One of the greatest benefits of syndication is that it lowers the barrier to entry into one real estate investing’s most stable recession resistant assets, Multifamily apartment communities. Syndications offer you the opportunity to invest actively or passively.
If you are a passive investor all you need is the capital to invest. This amount can be as little as a few hundred dollars if you are investing via a crowd funding platform such as fundrise.
If you are an active investor you are able to partner with other active investors. This allows you to focus on one skill, and share the workload with your teammates. Having fewer responsibilities or needing less capital lowers the barrier to entry.
Diversification. Because you are using smaller amount of your resources whether that be capital or time you are able to invest in more assets. Instead of taking $100,000 and buying one property you can split that into $25-$50,000 investments.
And not only will these be in multiple properties, they will be in higher quality, more stable assets than what you could afford with just a $100,000.
Higher quality assets- Syndications pool funds together from multiple investors. Having this larger pool of funds allows you to acquire larger assets. These larger assets are higher in quality due to economies of scale.
They also reduce risk because income is generated from a greater number of units and expenses are absorbed by a greater number of units.
Enjoy current career. Passive investing is one of the benefits of syndication. There are few real estate investing options that are truly passive. This is one of them.
That means you are able to continue working a job or career you love while your money simultaneously works for you even while you are on vacation. If you don’t enjoy your career, syndication offers a profitable income for active investors who wish to pursue investing full-time.
Shared risk and resources. Syndication shares risk and resources. This is time, capital, and network. Each member on the team adds to the pool of resources. If there is an emergency at the property and additional funds are needed to weather a storm, you can turn to all of your partners for help.
Imagine having to come up with funds all on your own for an unexpected emergency? This could be a nightmare or even result in an undesired sale of your property. There is also a smaller upfront investment from each partner so there is a smaller amount of capital being put at risk.
Higher percentage of the profit. Doing it by yourself allows you to have a higher percentage of the profit. If you are not sharing it with anyone then a 100% of the profit goes to you. This does not guarantee that the profit will be higher as you may be purchasing a smaller asset.
Greater sense of control. If you are doing it yourself than you are in the driver’s seat. You make the call when to buy and when to sell. You decide what contractors and vendors to work with, which lenders to seek financing from.
Because you are in control, you need to have a greater understanding the different requirements for a successful investment. If you don’t have this knowledge already you will gain it through hands on experience.
If you want to maintain these benefits without doing a syndication then joint ventures are an option.
Shared profits. Syndications are partnership based investments so all profits must be split between partners based on a predetermined agreement.
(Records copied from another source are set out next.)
Relaxed structures: Te4O9

In Te4O9, one Te atom in 8 (6-fold site) was replaced by Ag or Au. All runs used one cell of 26 atoms, in which the atoms and the lattice relaxed.

Te4O9 (R-3), relaxed in SCAN+rVV10 (VASP):
{"group": "R-3", "cell": {"a": 9.32, "c": 14.384}, "sites": [["O", "18f", 0.0188, 0.1738, 0.2599], ["O", "18f", 0.0291, 0.7712, 0.5466], ["O", "18f", 0.0327, 0.1798, 0.9007], ["Te", "6c", 0, 0, 0.1815], ["Te", "18f", 0.0215, 0.2836, 0.5818]]}

Ag substituting for Te (6-fold site) in Te4O9 (R-3), 1 in 8, spin-polarized, relaxed in r2SCAN+D3(BJ) (VASP):
{"group": "R3", "cell": {"a": 9.364, "c": 14.234}, "sites": [["Ag", "3a", 0, 0, 0.181], ["O", "9b", 0.0223, 0.1804, 0.267], ["O", "9b", 0.0385, 0.7742, 0.5483], ["O", "9b", 0.0416, 0.1829, 0.8958], ["O", "9b", 0.1106, 0.4059, 0.1232], ["O", "9b", 0.1777, 0.1457, 0.7356], ["O", "9b", 0.1809, 0.707, 0.7615], ["Te", "3a", 0, 0, 0.8145], ["Te", "9b", 0.0205, 0.293, 0.5834], ["Te", "9b", 0.0687, 0.6869, 0.0868]]}

Ag substituting for Te (6-fold site) in Te4O9 (R-3), 1 in 8, spin-polarized, relaxed in rev-vdW-DF2 (VASP):
{"group": "R3", "cell": {"a": 9.418, "c": 14.187}, "sites": [["Ag", "3a", 0, 0, 0.1804], ["O", "9b", 0.0265, 0.1802, 0.2691], ["O", "9b", 0.0303, 0.7763, 0.5484], ["O", "9b", 0.0421, 0.1853, 0.9002], ["O", "9b", 0.1038, 0.4022, 0.119], ["O", "9b", 0.1778, 0.1459, 0.7349], ["O", "9b", 0.1837, 0.7113, 0.7608], ["Te", "3a", 0, 0, 0.8175], ["Te", "9b", 0.0172, 0.2865, 0.5844], ["Te", "9b", 0.0717, 0.6901, 0.0839]]}

Ag substituting for Te (6-fold site) in Te4O9 (R-3), 1 in 8, spin-polarized, relaxed in SCAN+rVV10 (VASP):
{"group": "R3", "cell": {"a": 9.356, "c": 14.121}, "sites": [["Ag", "3a", 0, 0, 0.1814], ["O", "9b", 0.0236, 0.1797, 0.2681], ["O", "9b", 0.0367, 0.7744, 0.5483], ["O", "9b", 0.0421, 0.1839, 0.8969], ["O", "9b", 0.1088, 0.4047, 0.1219], ["O", "9b", 0.1776, 0.1459, 0.7346], ["O", "9b", 0.1827, 0.7088, 0.7617], ["Te", "3a", 0, 0, 0.8151], ["Te", "9b", 0.02, 0.2911, 0.5844], ["Te", "9b", 0.0695, 0.6885, 0.0853]]}

Au substituting for Te (6-fold site) in Te4O9 (R-3), 1 in 8, spin-polarized, relaxed in r2SCAN+D3(BJ) (VASP) (doubtful):
{"group": "R3", "cell": {"a": 9.334, "c": 14.308}, "sites": [["Au", "3a", 0, 0, 0.181], ["O", "9b", 0.0198, 0.1763, 0.2672], ["O", "9b", 0.0345, 0.7738, 0.5468], ["O", "9b", 0.0388, 0.182, 0.8968], ["O", "9b", 0.1058, 0.4019, 0.1221], ["O", "9b", 0.1769, 0.1491, 0.7368], ["O", "9b", 0.1846, 0.7078, 0.7622], ["Te", "3a", 0, 0, 0.8153], ["Te", "9b", 0.0202, 0.2899, 0.583], ["Te", "9b", 0.0698, 0.6888, 0.0863]]}

Au substituting for Te (6-fold site) in Te4O9 (R-3), 1 in 8, spin-polarized, relaxed in rev-vdW-DF2 (VASP):
{"group": "R3", "cell": {"a": 9.398, "c": 14.239}, "sites": [["Au", "3a", 0, 0, 0.181], ["O", "9b", 0.0241, 0.1767, 0.2694], ["O", "9b", 0.0276, 0.7755, 0.5472], ["O", "9b", 0.0399, 0.1843, 0.9008], ["O", "9b", 0.1007, 0.4001, 0.1184], ["O", "9b", 0.1774, 0.149, 0.7355], ["O", "9b", 0.187, 0.7117, 0.7619], ["Te", "3a", 0, 0, 0.8175], ["Te", "9b", 0.0177, 0.2845, 0.5839], ["Te", "9b", 0.0725, 0.6916, 0.0834]]}

Au substituting for Te (6-fold site) in Te4O9 (R-3), 1 in 8, spin-polarized, relaxed in SCAN+rVV10 (VASP):
{"group": "R3", "cell": {"a": 9.326, "c": 14.19}, "sites": [["Au", "3a", 0, 0, 0.1812], ["O", "9b", 0.0211, 0.1755, 0.2679], ["O", "9b", 0.0325, 0.7744, 0.5468], ["O", "9b", 0.0393, 0.183, 0.8983], ["O", "9b", 0.1039, 0.401, 0.1206], ["O", "9b", 0.1768, 0.1496, 0.736], ["O", "9b", 0.1865, 0.7096, 0.7628], ["Te", "3a", 0, 0, 0.8161], ["Te", "9b", 0.0193, 0.2878, 0.5838], ["Te", "9b", 0.0707, 0.6906, 0.0847]]}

This means you only get what may be a small percentage of the overall profit the investment generates.
Potential disagreements between team mates. Anytime multiple people are working together there is a risk of disagreement. Syndications are usually multi-year investments so this leaves plenty of time for disagreements to arise especially if the investment runs into challenging times.
More administrative work. Syndications have to be registered with the SEC or have an exemption filed. This leads to more paperwork, and legal administrative task as all partners may need to be vetted in some way. There is also greater accounting overhead as K1s and tax returns have to be done and financial reporting to each member.
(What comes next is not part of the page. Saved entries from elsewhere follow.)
Relaxed point defects in ZnInON (Pca21)

Each is one defect in a periodic cell, named by the atoms that it adds and removes. Nearby atoms may have rearranged, and its site needn't be the most stable one. Unless it was free, the lattice is the bulk crystal's, which may come from another functional.

O in place of one In atom (In15N16O17Zn16, charge +3, atomic moments summing to 1.5 μB), loosely relaxed in r2SCAN:
64
Lattice="-5.8745 -6.8179 5.4634 5.8745 -6.8179 5.4634 -5.8745 6.8179 5.4634" pbc="T T T"
O -0.569 -0.784 0.67
Zn -0.441 -0.788 2.703
N 0.391 -2.467 3.313
O -2.354 -0.677 3.367
N -2.51 2.486 3.382
O -4.807 -2.711 5.22
Zn -2.456 -0.717 5.342
Zn -5.324 -6.12 5.421
Zn 0.509 -5.965 5.446
In -2.4 -4.478 5.403
In 0.452 -2.474 5.443
In 3.346 -4.256 5.476
Zn -5.372 0.802 5.452
In -2.437 2.523 5.516
In -5.393 4.306 5.457
N -3.561 -2.471 5.764
N -6.333 2.446 6.013
O 2.388 -6.057 6.126
N -6.402 -4.658 6.103
N -0.428 -4.331 6.08
O -0.639 -0.76 6.132
O -0.533 -7.57 6.196
O -3.473 -6.109 6.169
O -6.533 -0.518 6.219
O -3.487 0.745 6.152
Zn -0.666 -7.339 8.125
Zn 2.456 -5.931 8.148
In -3.525 -2.496 8.089
Zn -6.376 -0.806 8.131
In -3.429 -9.316 8.202
In 2.697 -9.295 8.151
Zn -3.486 -5.971 8.216
In -6.362 -4.286 8.194
In -0.476 -4.242 8.207
Zn -0.531 -0.843 8.166
Zn -3.421 0.843 8.202
In -6.311 2.477 8.15
N -2.558 -4.299 8.702
N -5.502 -2.437 8.791
N 0.422 -2.432 8.805
O -2.447 -0.802 8.798
N -8.381 2.422 8.772
N -2.513 2.492 8.819
O -2.405 -7.566 8.911
O 0.555 -6.06 8.869
O -5.351 -6.031 8.936
O -8.265 -0.725 8.903
O -5.319 0.756 8.894
N 0.873 -9.461 9.412
In -2.511 -4.306 10.861
In -5.401 -2.496 10.919
Zn -8.314 -0.872 10.906
Zn -2.459 -0.819 10.862
Zn -2.421 -7.645 10.977
Zn -5.431 -5.953 10.976
N -9.243 -2.47 11.548
N -3.367 -2.448 11.531
N -3.394 -9.244 11.558
O -3.524 -6.049 11.575
N -6.271 -4.289 11.683
Zn -3.436 -6.014 13.588
In -3.402 -9.304 13.696
In -6.342 -4.348 13.81
O -5.312 -6.105 14.332

Zn in place of one O atom (In16N16O15Zn17, charge -2), loosely relaxed in r2SCAN:
64
Lattice="-5.8745 -6.8179 5.4634 5.8745 -6.8179 5.4634 -5.8745 6.8179 5.4634" pbc="T T T"
Zn -0.815 -1.04 2.44
N 0.413 -2.367 3.253
N -2.39 2.405 3.304
O -2.472 -0.803 3.425
Zn -5.348 -5.99 5.445
Zn 0.486 -5.961 5.449
Zn -5.396 0.834 5.442
In -2.397 2.455 5.434
In 3.36 -4.325 5.507
In -2.409 -4.218 5.464
In -5.465 -2.51 5.514
In 0.493 -2.313 5.473
Zn -2.487 -0.845 5.485
In -5.314 4.256 5.462
O -3.403 -6.055 6.024
N -6.333 -4.384 5.975
N -0.348 -4.258 6.005
O -0.499 -7.57 6.142
N -3.424 -2.463 6.079
O -3.508 0.755 6.137
N -6.267 2.471 6.093
O 2.359 -6.09 6.181
O -6.436 -0.725 6.157
O -0.75 -0.82 6.427
Zn -3.266 -5.817 7.986
In -6.167 -4.616 8.147
In -0.372 -4.253 8.148
In 2.352 -9.378 8.199
In -3.365 -9.319 8.18
Zn -0.492 -7.621 8.174
Zn 2.443 -5.98 8.211
In -3.422 -2.505 8.204
Zn -6.332 -0.891 8.179
Zn -3.449 0.83 8.156
In -6.322 2.505 8.215
Zn -0.521 -0.893 8.381
N 0.35 -9.259 8.844
O -2.422 -7.483 8.848
N -2.401 -4.287 8.799
N -5.48 -2.577 8.763
N 0.552 -2.468 8.824
N -8.349 2.517 8.826
N -2.589 2.454 8.835
O 0.548 -6.054 8.875
O -8.197 -0.769 8.91
O -2.452 -0.736 8.922
O -5.338 0.722 8.878
Zn -4.961 -6.882 9.31
Zn -2.477 -7.59 10.934
In -2.428 -4.307 10.94
In -5.432 -2.574 10.903
Zn -8.257 -0.863 10.911
Zn -2.543 -0.847 10.902
Zn -5.365 -6.07 11.415
N -3.328 -9.268 11.533
N -9.152 -2.497 11.523
N -3.392 -2.493 11.536
O -0.581 -0.798 11.45
N -6.294 -4.374 11.663
O -3.337 -6.001 11.82
In -3.285 -9.361 13.659
Zn -3.355 -5.986 13.804
In -6.403 -4.309 13.787
O -5.306 -6.078 14.344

Need to find partners. If you decide to partner up in a syndication, you need to find partners. Depending on if you are an active or passive investor will determine how hard this may be. For active investors it may take more time as you may need to build a list of investors who will be able to invest enough capital to make an acquisition.
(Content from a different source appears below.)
Relaxed structures: F-43m CuI(110) on F-43m CdSe(110)

1 cell of CuI(110) on 1 of CdSe(110), with [1-10] along [1-10]; the film is strained by +2.1% and +2.1% in the plane and −1.8% along its normal. The learned potential PET-MAD placed the film on the substrate, for up to three pairs of terminations. DFT then relaxed up to 6 Å on each side of the interface, with the rest of the substrate held and the rest of the film rigid, and the same atoms of each slab alone.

Investing by yourself is inherently higher percentage of risk because you are taking on all of the risk by yourself. If you are an experienced investor the overall risk is decreased. If you are inexperienced you are taking on a higher overall risk and a higher percentage of that increased risk.
Higher workload. Doing it yourself does not mean you have to do it by yourself. You can still hire contractors and property managers however you will still be called upon to make many decisions. You will be responsible for acquiring financing and due diligence of acquisitions. If you decide to self-manage then this work load will grow even more. With higher workload also comes a higher time commitment.
Limited capital. Being the only owner or investor limits you to the resources you have available. You are only able to acquire a property that you already have all the funds needed to purchase. This will limit how large or how quickly you can grow. You will also be responsible for providing necessary funds in the event of an unexpected emergency.